83. Letter From Secretary of State Rusk to the Dalai Lama 0

Your Holiness: I thank you on behalf of President Kennedy and myself for your letters, which Mr. Gyalo Thondup delivered when he called at the Department of State.1

It has been heartening to have new proof, in the adoption by the United Nations General Assembly of the resolution concerning Tibet,2 that most of the countries of the world join in the condemnation of the brutality and oppression which the Chinese Communists impose on the Tibetan people, and in the conviction that the principle of self-determination should apply to the people of Tibet.

The Chinese Communist authorities have publicly denounced the General Assembly’s adoption of the resolution concerning Tibet. They have taken the position that “no foreign countries or international organizations, the United Nations included, have any right to meddle” in any aspect of the situation in Tibet. Their belligerence even toward countries which they had previously described as friendly has been evident in recent months. In these circumstances it will clearly not be easy to find effective means of halting the Chinese Communists’ actions against the Tibetan people.

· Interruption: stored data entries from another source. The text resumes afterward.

sites in r²SCAN in two other supercells, one with four k-points, 33 lie over 0.1 Å off in a cell like this one, and three by 0.3 to 0.9 Å. Orbitals are Kohn–Sham ones at the supercell's one k-point, which misses the band edges, and count from that functional's own valence-band top with no correction for the cell's charge, so they aren't transition levels. The nearest atoms needn't all be bonded.", "host_band_edges_on_r²SCAN+rVV10's_structure_with_the_mean_potentials_aligned": {"r²SCAN+rVV10": {"valence_band_top_eV": 0.0, "conduction_band_bottom_eV": 0.74}, "HSE06": {"valence_band_top_eV": -0.17, "conduction_band_bottom_eV": 0.87}}, "host_static_permittivity_in_r²SCAN_principal_values": [13.6, 13.6, 13.6], "r²SCAN+rVV10": {"moments_and_shares": "within VASP's atomic spheres", "nearest_atoms_of_the_replaced_atom_Å": {"As": [2.62, 2.62, 2.62, 2.63]}, "by_charge": {"-1": {"no_atom_moved_in_this_functional": true, "nearest_atoms_Å": {"As": [2.45, 2.45, 2.45, 2.45]}, "guest_off_its_site_Å": 0.01, "largest_move_of_a_host_atom_Å": 0.18, "the_cell's_moment_μB": 0, "highest_filled_orbital": {"eV": -0.34, "percent_on_the_guest": 5}, "lowest_empty_orbital": {"eV": 2.15, "percent_on_the_guest": 1}}}}, "HSE06": {"moments_and_shares": "Hirshfeld's and Voronoi's, in our DFT code", "nearest_atoms_of_the_replaced_atom_Å": {"As": [2.62, 2.62, 2.62, 2.63]}, "by_charge": {"-1": {"nearest_atoms_Å": {"As": [2.48, 2.48, 2.48, 2.48]}, "guest_off_its_site_Å": 0.0, "largest_move_of_a_host_atom_Å": 0.15, "the_cell's_moment_μB": 0, "highest_filled_orbital": {"eV": -0.38, "percent_on_the_guest": 4}, "lowest_empty_orbital": {"eV": 2.51, "percent_on_the_guest": 1}}}}, "DD-RSH-CAM": {"moments_and_shares": "Hirshfeld's and Voronoi's, in our DFT code", "nearest_atoms_of_the_replaced_atom_Å": {"As": [2.62, 2.62, 2.62, 2.63]}, "by_charge": {"-1": {"nearest_atoms_Å": {"As": [2.49, 2.49, 2.49, 2.49]}, "guest_off_its_site_Å": 0.01, "largest_move_of_a_host_atom_Å": 0.14, "the_cell's_moment_μB": 0, "highest_filled_orbital": {"eV": -0.38, "percent_on_the_guest": 4}, "lowest_empty_orbital": {"eV": 2.53, "percent_on_the_guest": 1}}}}}, "structure": {"host": {"relaxed_in": "r²SCAN+rVV10", "relaxed_by": "our DFT code", "cell": {"a": 5.973}, "sites": [["In", "3c", 0, 0.5, 0.5], ["Al", "1a", 0, 0, 0], ["As", "4e", 0.2392, 0.2392, 0.2392]], "starting_structure": "an ordered model of a disordered alloy, made by putting other elements into a structure from the Materials Project or the Crystallography Open Database and relaxing it with the learned potential PET-OMat"}, "defect_in_r²SCAN+rVV10": {"supercell_vectors_Å": [[-5.973, -5.973, 5.973], [-5.973, 5.973, 5.973], [-5.973, 0.0, -11.945]], "the_16_nearest_atoms_from_the_guest_by_charge_Å": {"-1": [["As", -1.32, 1.45, -1.46], ["As", 1.32, 1.45, 1.46], ["As", 1.31, -1.47, -1.46], ["As", -1.32, -1.47, 1.46], ["In", -2.94, 2.93, -0.03], ["In", 2.94, 2.93, 0.03], ["In", 2.93, 0.02, 2.94], ["In", -2.94, 0.01, -2.94], ["In", 2.94, -0.05, -2.95], ["Al", 0.01, 2.94, 2.95], ["Al", -0.02, 2.94, -2.95], ["In", -2.94, -0.05, 2.95], ["In", 2.94, -2.96, -0.04], ["In", -2.94, -2.96, 0.04], ["Al", 0.03, -2.97, -2.95], ["Al", -0.04, -2.97, 2.95]]}}}, "notes": {"on all the methods": ["Charges from +1 to −1 were calculated, in a supercell of 48 atoms whose images lie 10.3 Å apart. There, at one mean-value k-point, away from Γ, VASP relaxed 14 defect structures with PBEsol, and then, with r²SCAN+rVV10, the best at each charge that the defect held. A relaxation stops, often at its first step in the second functional, once it is predicted to gain under 4 meV more in the first or 8 meV in the second, and that gain is counted. One that runs out of steps may have up to 50 meV left. The size correction (after Kumagai and Oba) uses a static permittivity of 13.6. Of the structures in PBEsol, 4 began from random distortions, at a charge of −1. Where PBEsol left other forms near the best there, the lowest few were relaxed in r²SCAN+rVV10 too. That stage found no clearly lower state that is counted.", "Only the nearest neighbours are listed, so longer bonds may be left out.", "Every value leaves out spin–orbit coupling, which in r²SCAN+rVV10 narrows the host's gap by 0.10 eV (14%).", "The host was relaxed with its symmetry kept. On a coarser k-mesh that both codes took, VASP's gap with the supercell's PAW files differs from our DFT code's in HSE06 by −0.013 eV (−1.3%), and in DD-RSH-CAM by −0.074 eV (−6.4%). The conduction-band bottom is set by our DFT code's gap, so depths below it from VASP's cells would change by as much against VASP's own.", "DD-RSH-CAM's share of 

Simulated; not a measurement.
{"formula": "Hg3Ga4I4", "space_group": "C2/m", "property": "orbital make-up of the electronic states", "method": {"name": "r²SCAN+rVV10, with Löwdin's projections of the states", "program": "our DFT code", "known_error": "In our tests on 61 crystals, our DFT code and VASP agreed within 0.05 eV on a centre and 1 point on a share nine times in ten, but another choice of orbitals often changes a share by 10 to 60% of itself, and typically moves a centre by 0.1 eV, or by 0.3 for an early metal's d and 0.7 for a metal's p."}, "notes": ["Our DFT code projects the states on free atoms' orbitals, made orthogonal by Löwdin's method, and our own script averages over energy, so counts and shares are approximate.", "A shell's centre is the mean energy of the middle 80% of its filled states, over all its element's atoms, and its marks are the means around their 10% and 90% points. Its count includes its share of the bonds, so a formally empty shell has one too.", "Energies are from the Fermi level, and states are counted down to −17 eV. A shell may have gaps between its marks, so its centre is a mean and needn't be a level. Weight in a distant band can pull a mark far out, and the centre too.", "Densities of states are of both spins, and are converged to about 5%, except beside narrow peaks and in dips. Those at the Fermi level are averaged over about 0.1 eV, so beside a steep edge they take in its tail.", "The rest of the states lies in shells that aren't named, such as most elements' outer s, or in no orbital, as between the atoms. Most metals' empty p shells aren't projected on, so their neighbours' counts and shares take in part of that weight.", "These states are calculated without spin–orbit coupling, which would split Hg 5d and I 5p."], "caution": "The crystal's structure or ground state is in some doubt; see the notes after the results.", "values": {"filled_shells": {"Hg 5d": {"electrons_per_atom": 10.0, "centre_eV": -6.91, "lower_mark_eV": -7.7, "upper_mark_eV": -6.2}, "Ga 4s": {"electrons_per_atom": 1.9, "centre_eV": -4.74, "lower_mark_eV": -7.5, "upper_mark_eV": -1.2}, "Ga 4p": {"electrons_per_atom": 1.3, "centre_eV": null, "lower_mark_eV": null, "upper_mark_eV": -1.8}, "I 5p": {"electrons_per_atom": 5.1, "centre_eV": -3.44, "lower_mark_eV": -5.9, "upper_mark_eV": -1.6}}, "states_at_the_fermi_level_per_eV_per_atom": 0.025, "mean_states_per_eV_per_atom_in_ranges_from_the_fermi_level": {"−1.5 to 0 eV": 0.25, "−0.3 to 0 eV": 0.031, "0 to 0.3 eV": 0.04, "0 to 1.5 eV": 0.25}, "shares_at_the_fermi_level_percent": {"Ga 4p": 43, "Ga 4s": 18, "I 5p": 15, "the rest": 24}, "states_at_the_fermi_level_per_eV_per_atom_of_its_element": {"Hg 5d": 0.0, "Ga 4s": 0.013, "Ga 4p": 0.03, "I 5p": 0.01}}, "structure": {"cell": {"a": 25.687, "b": 6.286, "c": 4.489, "beta": 92.73}, "sites": [["Hg", "2a", 0, 0, 0], ["Hg", "4i", 0.4585, 0, 0.7537], ["Ga", "4i", 0.2046, 0, 0.212], ["Ga", "4i", 0.3865, 0, 0.2532], ["I", "4i", 0.1214, 0, 0.6803], ["I", "4i", 0.3033, 0, 0.7308]], "relaxed_in": "r²SCAN+rVV10", "starting_structure": "a calculated one from the Alexandria database"}, "ground_state": {"method": "r²SCAN+rVV10", "program": "our DFT code", "energy_above_hull_meV_per_atom": 122, "magnetic_order": "none"}, "notes_on_the_results": {"notes": ["Part of Ga 4p lies far down, among the s bands, which pull its lower mark down to −12.7 eV, and can pull its centre too, which comes out at −4.67 eV, so neither is given as a value.", "Within 1.5 eV of the Fermi level the density of states, per eV and atom and averaged over about 0.1 eV, is highest (0.49) at the lower end of that range. Within 1.5 eV of the Fermi level it is lowest (0.019) at −0.05 eV.", "The remaining notes are on the crystal's structure and ground state.", "The crystal's relaxation moved far from the starting structure.", "The ground state's bands, in r²SCAN+rVV10, touch or overlap only slightly, and that functional can close a real gap."]}, "run_times": {"this_property": ["Our DFT code, r²SCAN+rVV10 single point with density of states (11 atoms, 288 k-points, 1,815-point k-mesh for the density of states): 2.6 min on 16 vCPUs (Intel Xeon)."]}}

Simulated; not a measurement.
{"material": "Yb on Ga₂AsSb(110)", "family": "semiconductors under one contact", "design": {"semiconductor": "Ga2AsSb", "face": "(110)", "contact": "Yb"}, "name": "Yb on Ga₂AsSb(110)", "semiconductor": "Ga2AsSb", "semiconductor_face": "(110)", "contact": "Yb", "contact_structure": "fcc", "contact_space_group": "Fm-3m", "spin": "none, so any magnetic order is left out", "terminating_element": null, "segregated_element": null, "method": "Periodic cells of alternating semiconductor and contact, each with two interfaces and its own orientation of the contact, which takes the strain. The learned potential PET-MAD chose each cell's endings and arrangement. The DFT code then relaxed all but the semiconductor's middle in r²SCAN (PAW, 480 eV). A barrier joins r²SCAN's Fermi level to the bulk's HSE06 band edges through the electrostatic potential in that middle, with spin–orbit coupling in the valence edge. It and the interface energy are means of the cell's two interfaces. The interface energy is against the bulk semiconductor and the strained contact, whose strain energy is the learned potential's, at the chemical potentials given, which are in the middle of any range that is left free, and against the pure element for any added atoms. That with no reservoir has each cell at the potentials that favour it least, of those that the two crystals allow with the difference between the two mixed elements held as given. A relaxation has settled once its forces are under 0.12 eV/Å and the next step promises under 0.03 eV, or once they are under 0.35 eV/Å and two steps have gained under 0.03 eV.", "check_against_measurements": {"summary": "The calculated electron barriers were compared with 84 published values, for cleanly laid metals and a few silicides on 16 semiconductors, and their difference between two semiconductors under one contact was 0.42 eV off (root mean square), or 0.38 eV without two partly finished cases. Diamond, SiC, GaN and ZnO were then set aside, as their barriers had been 0.6 to 1.2 eV off in separate checks of changing the contact, and on the other eleven it was 0.30 eV off, against 0.58 eV for predicting none, with barriers that were 0.16 eV too low on average, and nearly 0.4 eV on ZnS, ZnTe and CdTe. The difference between two contacts on one III–V crystal was worse than predicting none, and so was that between two nitrides or other such compounds on Si or Ge. On Ge, counting a later comparison, six of the seven contacts that were calculated under 0.35 eV measure 0.49 to 0.60. The ordered alloys, InAs, GaSb, AlSb, AlP, BP, BAs, BeTe, CdSe, the polar faces of CdS, compound contacts on any of these but Si and Ge, hole barriers, interface energies and the effect of changing the face are unchecked.", "properties": {"electron barrier": {"bar": "missed, with an error in a change of 0.42 eV, against a bar of 0.40 and 1.50 for predicting no change, once two partly finished cases are counted", "least_change_taken_as_resolved": "0.45 eV"}}, "failed": {"a barrier's change between two contacts on one III–V crystal": "an error in a change of 0.22 eV, against a bar of 0.40 and 0.17 for predicting no change", "a barrier's change between two nitrides or other such compounds on Si or Ge": "an error in a change of 0.36 eV, against a bar of 0.40 and 0.26 for predicting no change"}}, "electron_barrier_eV": 0.12, "hole_barrier_eV": 0.29, "hse06_band_gap_eV": 0.41, "values_are": "means over the cells", "cells_without_a_result": 0, "barrier_standard_error_eV": 0.14, "barrier_standard_error_is": "from the 0.14 eV by which such a contact's cells usually scatter", "chemical_potentials_against_the_elements_eV": {"Ga": -0.2, "As": -0.63, "Sb": -0.2, "Yb": 0.0}, "cells": [{"contact_face": "(110)", "contact_strains_percent": [-1.7, -1.7], "area_angstrom2": 74.0, "formula": "As18Ga36Sb21Yb26", "electron_barrier_eV": 0.12, "hole_barrier_eV": 0.29, "rough_electron_barriers_at_the_semiconductors_upper_and_lower_faces_from_the_field_in_its_middle_eV": [0.26, -0.02], "k_mesh": [4, 4, 1], "largest_force_eV_per_angstrom": 0.042, "relaxation_settled": true, "thickest_mixed_layer_angstrom": 5.1, "contact_atoms": 26, "contact_atoms_over_3.6_angstrom_from_the_semiconductors": 1, "structure_from_the_learned_potential": {"lattice_angstrom": [[4.176, 5.905, 0.0], [-8.351, 5.905, 0.0], [0.347, -5.389, 39.477]], "species": ["Sb", "Sb", "Sb", "Yb", "Yb", "Yb", "Yb", "Yb", "Sb", "Ga", "Sb", "Ga", "Yb", "Ga", "As", "Ga", "As", "Ga", "As", "Ga", "Ga", "Ga", "Ga", "Sb", "Sb", "Sb", "As", "Ga", "As", "Ga", "As", "Ga", "Ga", "Sb", "Ga", "Sb", "Ga", "Sb", "As", "Ga", "As", "Ga", "As", "Ga", "Ga", "Sb", "Ga", "Sb", "Ga", "Sb", "As", "Ga", "As", "Ga", "As", "Ga", "Ga", "Sb", "Ga", "Sb", "Ga", "Sb", "As", "As", "As", "Ga", "Ga", "Ga", "Ga", "Ga", "Yb", "Sb", "Sb", "Sb", "Ga", "Ga", "Yb", "Ga", "Yb", "Yb", "Sb", "As", "Yb", "Yb", "Ga", "As", "As", "Yb", "Yb", "Yb", "Yb", "Yb", "Yb", "Yb", "Yb", "Yb", "Yb", "Yb", "Yb", "Yb", "Yb"], "cartesian_positions_angstrom": [[-1.069, 1.039, -16.769], [-4.994, 4.28, -16.76], [-1.054, 5.729, -14.922], [-4.198, 6.56, -14.635], [1.862, 5.906, -14.022], [0.576, 2.635, -14.552], [-0.178, 8.918, -13.687], [-3.531, 11.573, -11.77], [2.627, 8.128, -12.0], [-4.519, 5.582, -11.726], [-2.871, 8.316, -12.013], [-5.606, 7.904, -11.942], [-1.445, 5.458, -11.777], [1.135, 3.896, -11.74], [-4.172, 4.466, -9.457], [-2.031, 3.061, -9.453], [0.034, 4.482, -9.325], [-6.146, 8.947, -9.457], [-4.219, 10.47, -9.191], [-2.197, 9.08, -9.429], [-4.176, 5.798, -7.32], [0.018, 5.836, -7.26], [-4.187, 11.769, -7.188], [-2.085, 7.386, -7.389], [2.08, 7.419, -7.341], [-6.258, 7.384, -7.347], [-4.176, 4.429, -5.22], [-2.088, 8.96, -5.22], [-4.176, 10.334, -5.22], [2.088, 3.055, -5.22], [0.0, 4.429, -5.22], [-2.088, 3.055, -5.22], [-4.176, 5.803, -3.132], [-2.088, 7.381, -3.132], [-4.176, 11.708, -3.132], [-6.264, 7.381, -3.132], [0.0, 5.803, -3.132], [2.088, 7.381, -3.132], [-4.176, 4.429, -1.044], [-2.088, 8.96, -1.044], [-4.176, 10.334, -1.044], [2.088, 3.055, -1.044], [0.0, 4.429, -1.044], [-2.088, 3.055, -1.044], [-4.176, 5.803, 1.044], [-2.088, 7.381, 1.044], [-4.176, 11.708, 1.044], [-6.264, 7.381, 1.044], [0.0, 5.803, 1.044], [2.088, 7.381, 1.044], [-4.176, 4.429, 3.132], [-2.088, 8.96, 3.132], [-4.176, 10.334, 3.132], [2.088, 3.055, 3.132], [0.0, 4.429, 3.132], [-2.088, 3.055, 3.132], [-4.176, 5.803, 5.22], [-2.088, 7.381, 5.22], [-4.176, 11.708, 5.22], [-6.264, 7.381, 5.22], [0.0, 5.803, 5.22], [2.088, 7.381, 5.22], [-0.021, 4.488, 7.292], [-4.132, 4.4, 7.199], [-4.226, 10.368, 7.283], [-2.112, 9.022, 7.31], [-2.016, 3.014, 7.346], [-6.325, 8.949, 7.336], [-3.945, 5.698, 9.231], [-4.127, 11.575, 9.45], [0.496, 4.645, 10.157], [-6.229, 7.382, 9.624], [-2.198, 7.805, 9.658], [-2.093, 1.742, 9.744], [-3.798, 9.651, 11.165], [-2.677, 4.192, 10.92], [-0.369, 7.877, 12.235], [-5.916, 8.712, 12.48], [-3.943, 6.633, 12.05], [-0.072, 0.905, 12.358], [1.21, 5.129, 13.253], [-1.812, 10.568, 12.807], [-1.845, 4.289, 13.865], [-4.006, 9.792, 14.665], [-0.725, 9.468, 14.92], [-2.446, 7.118, 14.877], [-0.257, 0.954, 15.435], [-5.629, 6.505, 15.232], [0.977, 7.123, 15.89], [-1.874, 8.787, 17.705], [3.858, 6.024, 18.352], [-2.969, 5.142, 17.359], [0.9, 3.505, 16.131], [0.18, 4.854, 19.395], [-5.312, 8.031, 19.058], [-2.93, 2.583, 20.359], [-5.998, 4.766, 21.095], [0.331, 1.843, 21.998], [-3.347, 4.665, 24.043], [2.702, 4.638, 22.036], [-2.255, 6.939, 21.129]]}, "structure_relaxed_in_r2scan": {"lattice_angstrom": [[4.176, 5.905, 0.0], [-8.351, 5.905, 0.0], [0.202, -5.362, 38.246]], "species": ["Sb", "Sb", "Sb", "Yb", "Yb", "Yb", "Yb", "Yb", "Sb", "Ga", "Sb", "Ga", "Yb", "Ga", "As", "Ga", "As", "Ga", "As", "Ga", "Ga", "Ga", "Ga", "Sb", "Sb", "Sb", "As", "Ga", "As", "Ga", "As", "Ga", "Ga", "Sb", "Ga", "Sb", "Ga", "Sb", "As", "Ga", "As", "Ga", "As", "Ga", "Ga", "Sb", "Ga", "Sb", "Ga", "Sb", "As", "Ga", "As", "Ga", "As", "Ga", "Ga", "Sb", "Ga", "Sb", "Ga", "Sb", "As", "As", "As", "Ga", "Ga", "Ga", "Ga", "Ga", "Yb", "Sb", "Sb", "Sb", "Ga", "Ga", "Yb", "Ga", "Yb", "Yb", "Sb", "As", "Yb", "Yb", "Ga", "As", "As", "Yb", "Yb", "Yb", "Yb", "Yb", "Yb", "Yb", "Yb", "Yb", "Yb", "Yb", "Yb", "Yb", "Yb"], "cartesian_positions_angstrom": [[-1.045, 1.074, -16.486], [-5.014, 4.096, -16.362], [-1.018, 5.817, -14.654], [-4.22, 6.485, -14.454], [1.896, 5.852, -13.921], [0.534, 2.645, -14.298], [-0.158, 8.816, -13.481], [-3.547, 11.718, -11.62], [2.558, 8.025, -11.95], [-4.641, 5.572, -11.668], [-2.911, 8.329, -12.053], [-5.667, 7.977, -12.032], [-1.624, 5.333, -11.631], [1.054, 4.017, -11.71], [-4.156, 4.46, -9.442], [-2.013, 3.034, -9.431], [0.03, 4.457, -9.319], [-6.133, 8.877, -9.516], [-4.227, 10.45, -9.203], [-2.194, 9.082, -9.445], [-4.181, 5.797, -7.306], [0.018, 5.826, -7.262], [-4.172, 11.75, -7.191], [-2.084, 7.386, -7.392], [2.088, 7.398, -7.322], [-6.258, 7.388, -7.344], [-4.176, 4.429, -5.22], [-2.088, 8.96, -5.22], [-4.176, 10.334, -5.22], [2.088, 3.055, -5.22], [0.0, 4.429, -5.22], [-2.088, 3.055, -5.22], [-4.176, 5.803, -3.132], [-2.088, 7.381, -3.132], [-4.176, 11.708, -3.132], [-6.264, 7.381, -3.132], [0.0, 5.803, -3.132], [2.088, 7.381, -3.132], [-4.176, 4.429, -1.044], [-2.088, 8.96, -1.044], [-4.176, 10.334, -1.044], [2.088, 3.055, -1.044], [0.0, 4.429, -1.044], [-2.088, 3.055, -1.044], [-4.176, 5.803, 1.044], [-2.088, 7.381, 1.044], [-4.176, 11.708, 1.044], [-6.264, 7.381, 1.044], [0.0, 5.803, 1.044], [2.088, 7.381, 1.044], [-4.176, 4.429, 3.132], [-2.088, 8.96, 3.132], [-4.176, 10.334, 3.132], [2.088, 3.055, 3.132], [0.0, 4.429, 3.132], [-2.088, 3.055, 3.132], [-4.176, 5.803, 5.22], [-2.088, 7.381, 5.22], [-4.176, 11.708, 5.22], [-6.264, 7.381, 5.22], [0.0, 5.803, 5.22], [2.088, 7.381, 5.22], [-0.032, 4.488, 7.297], [-4.142, 4.381, 7.204], [-4.225, 10.356, 7.275], [-2.124, 8.996, 7.34], [-2.027, 2.978, 7.397], [-6.33, 8.943, 7.368], [-3.924, 5.594, 9.302], [-4.151, 11.565, 9.446], [0.484, 4.592, 10.077], [-6.26, 7.421, 9.705], [-2.218, 7.825, 9.716], [-2.152, 1.68, 9.772], [-3.757, 9.631, 11.175], [-2.462, 4.152, 11.034], [-0.383, 8.074, 12.15], [-5.874, 8.727, 12.564], [-3.948, 6.54, 11.968], [-0.022, 0.78, 12.237], [1.196, 5.209, 13.049], [-1.875, 10.634, 12.742], [-1.729, 4.342, 13.901], [-3.862, 9.737, 14.553], [-0.547, 9.624, 14.802], [-2.575, 7.006, 14.682], [-0.21, 1.068, 15.151], [-5.679, 6.578, 15.003], [1.085, 7.093, 15.542], [-1.802, 8.444, 17.243], [3.837, 5.991, 17.832], [-3.25, 5.107, 17.104], [1.104, 3.515, 15.723], [0.047, 4.914, 18.78], [-5.229, 8.167, 18.611], [-2.954, 2.514, 19.988], [-6.016, 4.759, 20.4], [0.317, 1.798, 21.074], [-3.463, 4.607, 23.346], [2.53, 4.665, 21.245], [-2.215, 7.016, 20.64]]}}], "run_times": ["structure search with the learned potential PET-MAD (101 atoms): 382 s on 16 vCPUs (AMD EPYC).", "r²SCAN relaxation (101 atoms): 1,956 s on 16 vCPUs (AMD EPYC).", "r²SCAN single point (101 atoms): 1,949 s on 16 vCPUs (AMD EPYC)."]}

We are nevertheless determined to continue our efforts to help achieve a just and peaceful solution of this tragic problem. We are also hopeful that provisions may be expanded and improved for the assistance of those Tibetans who have had to take refuge outside their homeland. Your counsel, and that of your representatives, is always most welcome in these matters.

Respectfully yours,

Dean Rusk 3
  1. Source: Department of State, Central Files, 793B.00/1-1762. Drafted by Thomas W. Ainsworth of the Mainland China desk.
  2. A letter of October 17 from the Dalai Lama to President Kennedy is filed with a January 17 covering memorandum from Battle to Bundy. (Ibid.) The letter to Rusk has not been found. The Dalai Lama’s brother, Gyalo Thondup, delivered the letters when he met with U. Alexis Johnson on December 18; a memorandum of that conversation is ibid., 793B.00/12-1861.
  3. Resolution 1723 (XVI) was adopted by the General Assembly on December 20 by a vote of 56 (including the United States) to 11, with 29 abstentions. The text is printed in American Foreign Policy: Current Documents, 1961, pp. 1641-1642.
  4. Printed from a copy that indicates Rusk signed the original.